So I think the interdependence on everything in the world, or everybody in the world, is getting deep. The US consumer doesn’t buy electronic goods unless they’re made in China. And the Chinese factory doesn’t have any employment unless it can export [these goods].

In fact, you’re seeing today a large number of factories in southern China closing down, for a number of reasons. One, they don’t have enough business. And two, they also became very expensive. But somebody else will fill that slot. Whether it be the Indians or maybe it goes to Romania or Bulgaria or some other country. But somebody’s going to fill those slots.

We’ve learned how to manage a lot of volatility. But it’s very, very difficult when there’s a breakdown of the financial system of the world. And you simply don’t know.

The charter rates for cape-sized1 ships have gone from a peak, a very short period, of $250,000 a day. But let’s take the top-end average; let’s say it’s $150,000 a day, down to $10,000 a day. So people [who] have made commitments of $150,000 have an asset that’s nearly $10,000 today. That is major. You’ve lost 90 percent of your asset value. Equities, many of them. Fifty percent is nothing. Sixty percent, 70 percent, 80 percent, 90 percent—these are major, major impacts.

We were fundamentally right in our thinking. And we have always said if we don’t understand it, we shouldn’t do it. And I think we avoided doing a lot of things we didn’t understand. And we avoided spending a lot of money on buying businesses at exorbitantly expensive prices. In fact, we never bought a single business; we bought assets and we built the business around the assets. So I think that the model is good. We naturally have debt. Fifty percent of our debt is nonbank. The rest is committed. And we paid for it. We paid commitment fees for it. So it should be good. So I think we did—you know, in retrospect—maybe not with great foresight or great intelligence, but subsequently we can see we actually did some things—maybe because we were so conservative, I suppose. We’ve actually done some things that are right.
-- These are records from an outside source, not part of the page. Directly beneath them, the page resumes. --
Cr1 Cu4 Se5 [P-3m1]; r2SCAN+rVV10; ΔEf -0.33 eV/atom
B1 Bi1 Cr1 P1 Te6 [R-3]; r2SCAN+rVV10; magnetic moment 0.30 Bohr magnetons per atom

DFT results

Crystal, Space group, Case, Method, Remark, Result
triclinic Mg2Zr5O12, #2, -, r2SCAN+rVV10, -, computed bandgap 4.56 eV
antiperovskite La3InO, -, -, "phonons alone in r2SCAN, at 300 K", -, electron mean free path at room temperature 7.5 nm; resistivity due to electron-phonon scattering at room temperature 26.64 μΩ·cm
orthorhombic Sn3Te2Se, #62, -, r2SCAN+rVV10, -, total magnetic moment per atom 0.00 μB/atom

When we look at things, we say, “Does it make any sense? Is it real? Can we trust it? Can we rely upon it?” And that to us is the acid test at the end of the day. Because whether the VAR2 is 1.5 or 1.9 or 1.7, that tells you something, but it doesn’t tell you everything. It doesn’t tell you who the customer is, what his background is, how reliable he is, how’s he behaved in the past whatever number of years. And these are the things that you really have to look at much more closely. It’s not the intellectual risk. It’s the practical risk.